The Rainwaters were killed July 25, 1997, at their home in the 1000 block of Montclair Drive. Armed with a stolen handgun, Anderson forced his
way into the Rainwater home, where he shot Debbie Rainwater in the head as she held his infant daughter. Anderson then ambushed Stephen Rainwater in the front yard when he arrived home.
When Anderson forcibly entered the Rainwater home, the couple’s daughters, Abbey and Whitney, then 11, as well as two of Abbey’s friends, were there. After Abbey Rainwater ran for help, Anderson used
Whitney, his daughter and one of the friends in an attempt to lure his ex-girlfriend and the other friend out of hiding.
Ahsens said he put on evidence of the crime, as well as "some information about the impact of the murder on the girls and the rest of their families."
The defense, Ahsens said, put on a series of witnesses
Tuesday, finishing with its last witness Wednesday morning.
"Their argument was (Anderson) was operating under extreme emotional distress over the difficulties he was having with Abbey Rainwater," Ahsens said. "(Anderson) took the stand and testified, which he did not at the first trial."
Ahsens said he suspected Anderson’s attorneys might put him on the stand based on the way they tried the case and what was said during last week’s jury selection process.
"It was unfortunate for him; it didn’t do any good," Ahsens said. "He testified about the murder, admitted to it, but it was self-serving. I took him to task on cross examination. …

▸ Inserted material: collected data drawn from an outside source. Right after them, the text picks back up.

* BaHCl(001) on top of BaHBr(001): r2SCAN+rVV10 work of separation W_sep 0.617 J m⁻², shortest nearest-neighbour distance across the interface 3.27 Å, interface dipole -0.621 eV
* Pt(111) on top of ZrNi3(10-10): r2SCAN+rVV10 work of separation W_sep 4.69 J m⁻², shortest nearest-neighbour distance across the interface 2.39 Å, V_CPD 0.897 eV
* ScLaSrSiO6 (space group F-43m): r2SCAN shear modulus G 116 GPa, Young's modulus E 291 GPa
* MnSb(10-10)/BaZrO3(110) interface: r2SCAN+rVV10 with HSE06 band edges (remark: this method failed a lab check: a barrier's change between two metals on one substrate) Φ_Bn 0.799 eV, Φ_Bp 3.88 eV
* Al2ZnHg2Ni4 (space group I4/mmm): PBEsol ρ 10.37 g/cm³, E_compound − E_competing phases 68 meV atom⁻¹, DOS at the Fermi level 0.41 per eV per atom
* KF(100)/RbNdS2(10-14) heterojunction: r2SCAN+rVV10 with HSE06 band edges (remark: 4f levels left out) valence band offset (KF relative to RbNdS2) -4.08 eV, conduction band offset (KF relative to RbNdS2) 1.24 eV
* In(101) on top of Al5C3N(0001): r2SCAN+rVV10 shortest nearest-neighbour distance across the interface 2.77 Å, interface dipole 0.986 eV
* vertical CdI2/SnSe2 heterostructure of monolayers: r2SCAN+rVV10 with HSE06 band edges (remark: this method failed a lab check: barrier for holes) valence band offset (SnSe2 relative to CdI2) 0.179 eV
* Hf2B3 (space group Cmcm): r2SCAN net magnetization 0.00 μ_B/atom
* LaYScAlO6 (space group P-1): r2SCAN shear modulus G 98 GPa, Young's modulus E 251 GPa
* MgBr2(0001)/ZnSe(111)A heterojunction, coincidence cell 2: r2SCAN+rVV10 with HSE06 band edges valence band offset (MgBr2 relative to ZnSe) -2.92 eV, conduction band offset (MgBr2 relative to ZnSe) 0.195 eV
* tetragonal MoO2(100)/monoclinic ZrO2(110) interface: r2SCAN+rVV10 with HSE06 band edges (remark: this method failed a lab check: a barrier's change between two metals on one substrate) Φ_Bn 2.75 eV, Φ_Bp 2.45 eV
* BiCa4Sb3 (space group P3m1): r2SCAN shear modulus G 22 GPa, Young's modulus E 56 GPa
* TaO2(100)/BeTe(110) interface: r2SCAN+rVV10 with HSE06 band edges (remark: this method failed a lab check: a barrier's change between two metals on one substrate) Φ_Bn 1.89 eV, Φ_Bp 0.490 eV
* WN(10-10) on top of Ge(111), coincidence cell 3: r2SCAN+rVV10 shortest nearest-neighbour distance across the interface 1.99 Å, interface dipole 0.152 eV
* TiO2(100) (P4_2/mnm)/PbCl2(101) heterojunction: r2SCAN+rVV10 with HSE06 band edges valence band offset (TiO2 relative to PbCl2) -0.481 eV, conduction band offset (TiO2 relative to PbCl2) -1.36 eV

Calculated properties

Task: estimate the DFT (PBEsol) result for BiSbSe3 (#9).
Answer: mean distance from the Se site to its first shell of neighbours 2.823 Å

Task: estimate the rev-vdW-DF2 result for FePSe3 (#12).
Answer: mean distance from the Se site to its first shell of neighbours 2.351 Å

formula	symmetry	case	functional	remark	highest-frequency Γ mode without LO–TO splitting [cm⁻¹]	expt.
Ga3BP3Sb	Amm2	-	PET-MAD-S 1.6 (machine-learned potential)	without LO-TO splitting	599	-
trigonal AcScSeO6	P312	with the lattice vectors of AcScTeO6	r²SCAN+D3(BJ)	without LO-TO splitting	654	-
Mg2AlIn3O8	R-3m	-	MACE-MPA-0 (machine-learned potential)	without LO-TO splitting	610	-
tetragonal MgIn2Te4	I4/m	-	r²SCAN	without LO-TO splitting	217	-
1T-SnSe2	-	+1.5% [11-20] uniaxial strain	r²SCAN+D3(BJ)	without LO-TO splitting	248	-
WMoSi2	P4mm	-	GGA-PBEsol	without LO-TO splitting	382	-
SO2	P212121	-	rVV10	without LO-TO splitting	1237	SO2 (Aea2): highest zone-centre phonon = 1322 cm⁻¹ (infrared absorption)
orthorhombic InGaS2	Pmn2_1	-2.4% [010] uniaxial strain	GGA-PBEsol	doubtful: it relaxed to a cell whose proportions differ from the given one's by over 8%; without LO-TO splitting	367	-
wolframite-type NiMoO4	P2/c	-3% biaxial strain in the (001) plane, other dimensions held	r²SCAN	not the ground state; without LO-TO splitting	870	unstrained NiMoO4 (P2/c): highest zone-centre phonon = 852 cm⁻¹ (polycrystal, 295 K, Raman spectroscopy)
monoclinic Rb4HCl2Br	P2/m	-	GGA-PBEsol	without LO-TO splitting	435	-
trigonal CaZn2As2	P-3m1	with the lattice vectors of CaCd2As2	LDA	without LO-TO splitting	185	-
tetragonal WPtNi	P4/nmm	-	GGA-PBEsol	without LO-TO splitting	251	-
hexagonal RbIn2TlSe4	P-6m2	-1% equibiaxial strain in (10-10)	r²SCAN	without LO-TO splitting	208	-
KAuCl2	R-3m	-	r²SCAN	without LO-TO splitting	337	-
orthorhombic GeSiO4	P222_1	-	GGA-PBEsol	without LO-TO splitting	1080	-
VNi5	F-43m	on the lattice of ZrNi5	r²SCAN	without LO-TO splitting	403	-
RuPtO4	Cmmm	+2.4% biaxial strain in the (001) plane, other dimensions held	GGA-PBEsol	without LO-TO splitting	655	-
tetragonal CaTl2SnSe4	I-42m	-	MACE-MPA-0 (machine-learned potential)	without LO-TO splitting	210	-
orthorhombic Ga2Al2N3Sb	Cmm2	-	GGA-PBEsol	without LO-TO splitting	548	-
monoclinic Mg2Si2P3Sb	C2	-	GGA-PBEsol	without LO-TO splitting	470	-
tetragonal WZnAl2	I-4m2	+2% (001) biaxial strain, out-of-plane dimension fixed	GGA-PBEsol	without LO-TO splitting	328	-
orthorhombic PbO	Pnma	-	LDA	doubtful; without LO-TO splitting	503	-
tetragonal CuAl2SbSe2	I-4m2	-	PET-OMAD-S (machine-learned potential)	without LO-TO splitting	361	-
trigonal Al2BP3	P3m1	+3% [0001] uniaxial strain	r²SCAN	without LO-TO splitting	679	-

"There were a lot of inconsistencies between what he said, what other people said and what the physical evidence demonstrated.

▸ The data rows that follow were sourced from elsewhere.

Simulation summary

At the r2SCAN+D3(BJ) level, the (100) face of InAl2Sb3 [Imm2, No. 44] (8.9 Å film) (remark: doubtful: it includes the strain energy of another functional's geometry) shows a surface energy per unit area of 0.68 J/m2.

According to DFT (PBE), the (11-20) surface of ScAlN2 [P3m1] (10.0 Å film) has an E_vac − E_VBM of 4.26 eV.

According to r2SCAN+rVV10, a (0001) thin film of Ag2In3 (about 12 Å thick, with Sn for the outermost In) has a computed energy band gap of 0.00 eV.

According to hybrid DFT (HSE06), the (110) face of YScN2 [P4/mmm, No. 123] (21.3 Å film) has an E_vac − E_VBM of 3.77 eV.

At the DFT (PBEsol) level, V_Hf⁰ in ZrHfO4 [I-4m2, No. 119] (30-atom cell) shows a mean outward NN displacement Δr around the defect of 0.197 Å and a maximum host-atom displacement of 0.228 Å.

According to MS2, Zn_Cd⁰ (site 2 of 2) in Cd2Zn3S4Se [Cm, No. 8] (30-atom cell, from the pure elements) (remark: doubtful: it includes the strain energy of another functional's geometry) has an E_form of -0.24 eV.

At the DFT (PBEsol) level, the (11-20) face of Mg3P2 [P-3m1, No. 164] (6.2 Å film) shows a conduction band minimum below the vacuum level of 3.99 eV.

According to rev-vdW-DF2, the (100) face of LaRuSi3 [I4mm, No. 107] (6.4 Å film) has a WF of 4.21 eV.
Computed values

L10 MnGa was studied in r2SCAN, where its density equals 7.33 g/cm³, its cohesive energy equals 3.27 eV/atom and its states at Fermi level equals 0.331 per eV per atom. ZnIn2SnSb4 in I-4 was studied in r2SCAN+rVV10, where its density equals 5.70 g/cm³, its energy above competing phases equals 4 meV/atom and its cohesive energy equals 2.84 eV/atom. CdZnO2 in I-42d was studied in r2SCAN, where its density equals 6.30 g/cm³, its energy above competing phases equals 56 meV/atom and its cohesive energy equals 3.45 eV/atom. Within r2SCAN+rVV10, orthorhombic BiSbSe3 is found to have a density of 6.73 g/cm³, an energy above competing phases of 5 meV/atom and a cohesive energy of 3.05 eV/atom.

" … The things he said, I think tended to hurt him as a witness. He admitted he had gone there with the purpose to kill both of the Rainwaters, and kill Abbey as well. That was something we hadn’t heard before."
After hearing closing arguments, the jury, which Ahsens described as being "fairly even balanced" between men and women, began its deliberations at about 10:30 a.m. It returned with a verdict just after 2 p.m.
"My guess was (the jury) would be out three or four hours; this time, for a change, I was close to being right," Ahsens said. "I wasn’t surprised (by the length of time). I’m pleased it didn’t take any longer than it did. It was hard on everybody."
Ahsens said Anderson was "(showing) no emotion at all" when the jury verdict was read.
In assessing and declaring the punishment of death, the jury found the following statutory aggravating circumstance(s) beyond a reasonable doubt:
"The murder of Deborah Rainwater was committed while the defendant was engaged in the commission of another unlawful homicide of Stephen Rainwater.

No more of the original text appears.